Gang Member: "Let's beat him up! But not because of his color, because that doesn't matter to us!" |
- Of course, they could be accused of being speciesist, because they're humans beating up a dog.
Real Life[]
- Truth in Television — White gangsters (that is, white criminals who operate for profit, as opposed to the ideologically minded neo-Nazi skinheads) do exist, though they are few and declining in number. There are also some plain multi-ethnic gangs. The Los Angeles Times ran into accusations of bias after its article on a violent crime did not describe the perpetrators' group, The Slick Fifties, as a gang due to their white, middle-class background.
- During the 19th and early 20th century, immigration to the US consisted largely of poor whites such as Poles, Jews, Italians and Irish (the law didn't allow much non-white immigration). As a result, ghetto gangs were made up of whites. There are still white Irish gangs in certain cities.
- There's also "Polish mafia" and whatnot gangs in Chicago's southwest side. Though apparently they work with Mexican gangs.
- White gangsters often crop up in Latino gangs such as the Mexican Mafia. Joe "Pegleg" Morgan, the non-Mexican cofounder of La eMe, was Croatian-American, but grew up in a mostly Mexican neighborhood. White members helped Latino gangs negotiate deals with skinhead gangs who would not do deals with non-whites. Today, white and Latino gangs traditionally ally against the blacks. And technically, Latinos and whites are lumped together in racial studies anyway.

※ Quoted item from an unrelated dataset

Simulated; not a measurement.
{"formula": "Rb3Np2ZrS6", "space_group": "C2/m", "property": "orbital make-up of the electronic states", "method": {"name": "r²SCAN+rVV10, with Löwdin's projections of the states", "program": "our DFT code", "known_error": "In our tests on 61 crystals, our DFT code and VASP agreed within 0.05 eV on a centre and 1 point on a share nine times in ten, but another choice of orbitals often changes a share by 10 to 60% of itself, and typically moves a centre by 0.1 eV, or by 0.3 for an early metal's d and 0.7 for a metal's p."}, "notes": ["Our DFT code projects the states on free atoms' orbitals, made orthogonal by Löwdin's method, and our own script averages over energy, so counts and shares are approximate.", "A shell's centre is the mean energy of the middle 80% of its filled states, over all its element's atoms, and its marks are the means around their 10% and 90% points. Its count includes its share of the bonds, so a formally empty shell has one too.", "Energies are from the Fermi level, and states are counted down to −12 eV, or −17 for Rb 4p, Np 6d, Zr 4d and S 3p. A shell may have gaps between its marks, so its centre is a mean and needn't be a level. Weight in a distant band can pull a mark far out, and the centre too.", "In reality the 5f states of Np are much changed by spin–orbit coupling and by correlation, which are left out, so their figures are only a rough guide.", "Densities of states are of both spins, and are converged to about 5%, except beside narrow peaks and in dips. Those at the Fermi level are averaged over about 0.1 eV, so beside a steep edge they take in its tail.", "The empty d shell of Rb isn't projected on, though those of Ca, Sr and Ba are. So the other atoms' figures take in part of that weight, and can read up to about a fifth higher than they would beside one of those three.", "The rest of the states lies in shells that aren't named, such as most elements' outer s, or in no orbital, as between the atoms. Most metals' empty p shells aren't projected on, so their neighbours' counts and shares take in part of that weight.", "The d shell of Np is wide enough to take in part of the neighbours' states, so its weight in the filled states and at the Fermi level can be too high.", "These states are calculated without spin–orbit coupling, which would split Rb 4p.", "The remaining notes are on the crystal's structure and ground state.", "A partly filled 5f shell has several states in r²SCAN, and a calculation can end in one that is up to 0.1 eV per atom above the lowest, with another gap and another ranking of the magnetic orders. In our tests, r²SCAN's volumes for metals with moments on uranium, plutonium or americium ran from 6% too small to 15% too large.", "The ground state's moments on neptunium are the spins alone, without the orbital moments that spin–orbit coupling brings. The real moments on neptunium, and their order, may be quite different, and in many such metals they vanish.", "DFT can miss strong correlation in the 5f bands of neptunium, so the real states at the Fermi level may be quite different.", "r²SCAN+rVV10 can give a metal moments that are too large, or that the real one lacks, and can choose the wrong order."], "caution": "The crystal's structure or ground state is in some doubt; see the notes after the results.", "values": {"filled_shells": {"Rb 4p": {"electrons_per_atom": 6.0, "centre_eV": -12.62, "lower_mark_eV": -13.3, "upper_mark_eV": -12.4}, "Np 6d": {"electrons_per_atom": 2.0, "centre_eV": null, "lower_mark_eV": null, "upper_mark_eV": -2.2}, "Np 5f": {"electrons_per_atom": 4.2, "centre_eV": -1.18, "lower_mark_eV": -2.6, "upper_mark_eV": -0.8}, "Zr 4d": {"electrons_per_atom": 2.7, "centre_eV": null, "lower_mark_eV": null, "upper_mark_eV": -0.3}, "S 3p": {"electrons_per_atom": 4.8, "centre_eV": -4.03, "lower_mark_eV": -5.2, "upper_mark_eV": -3.1}}, "states_at_the_fermi_level_per_eV_per_atom": 0.3, "mean_states_per_eV_per_atom_in_ranges_from_the_fermi_level": {"−1.5 to 0 eV": 0.5, "−0.3 to 0 eV": 0.24, "0 to 0.3 eV": 0.27, "0 to 1.5 eV": 0.69}, "shares_at_the_fermi_level_percent": {"Zr 4d": 45, "Np 5f": 20, "Np 6d": 17, "S 3p": 10, "the rest": 9}, "states_at_the_fermi_level_per_eV_per_atom_of_its_element": {"Np 6d": 0.31, "Np 5f": 0.36, "Zr 4d": 1.63, "S 3p": 0.059}}, "structure": {"cell": {"a": 7.003, "b": 12.046, "c": 7.971, "beta": 106.67}, "sites": [["Rb", "2a", 0, 0, 0], ["Rb", "4g", 0, 0.3305, 0], ["Np", "4h", 0, 0.1694, 0.5], ["Zr", "2d", 0, 0.5, 0.5], ["S", "4i", 0.2522, 0, 0.6943], ["S", "8j", 0.2251, 0.3421, 0.696]], "relaxed_in": "r²SCAN+rVV10", "starting_structure": "a calculated one from the Alexandria database"}, "ground_state": {"method": "r²SCAN+rVV10", "program": "our DFT code", "energy_above_hull_meV_per_atom": 31, "magnetic_order": "antiferromagnetic", "kind_of_order_is_decided_in_this_method": false}, "notes_on_the_results": {"notes": ["Part of Np 6d lies far down, among the s bands, which pull its lower mark down to −13.9 eV, and can pull its centre too, which comes out at −5.60 eV, so neither is given as a value.", "Part of Zr 4d lies far down, among the s bands, which pull its lower mark down to −9.5 eV, and can pull its centre too, which comes out at −3.89 eV, so neither is given as a value.", "Within 1.5 eV of the Fermi level the density of states, per eV and atom and averaged over about 0.1 eV, is highest (1.62) at −1.15 eV. It stays above half of that from −1.33 to −0.93 eV. Within 1.5 eV of the Fermi level it is lowest (0.015) at −0.55 eV.", "The remaining notes are on the crystal's structure and ground state.", "The magnetic order is undecided, since the lowest states are too close to rank with confidence."]}, "run_times": {"this_property": ["Our DFT code, r²SCAN+rVV10 single point with density of states (24 atoms, 108 k-points, 605-point k-mesh for the density of states, spin-polarised): 6.0 min on 16 vCPUs (Intel Xeon)."]}}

- Infamous leader of the Los Angeles-area Tooner Ville Rifa 13 and condemned murder Timothy McGhee would be another example.
- Latino is not a race as much as it is an identity; While the average Latino is half white/half native, Asian and White Latinos who are also members of gangs aren't unheard of.
- The prison-based Aryan Brotherhood, Nazi Lowriders, Public Enemy Number 1, and similar prison gangs tend to be more this in real life than ideological white supremacists, at least in many states. The AB in California had a long-standing relationship with La Eme to sell drugs and to ally against the blacks, and NLR accepts light-skinned Latinos as members.
- Russian gopniki are mostly this. And the Russian racial minority with an attitude is actually Caucasian (as in, actual people from Caucasus, who are generally white but with darker complexion than most white people).
- Both members of Insane Clown Posse were this in real life, in the gang Inner City Posse, which was also the former name of their rap group.
- Those chavs may be posers, but on occasion you get one that's a tad more psycho than usual. Watch out for that one.
- Maryland based gang Dead Man Inc. started out as a non-white supremacist prison gang for white inmates, and became a street gang as members were released.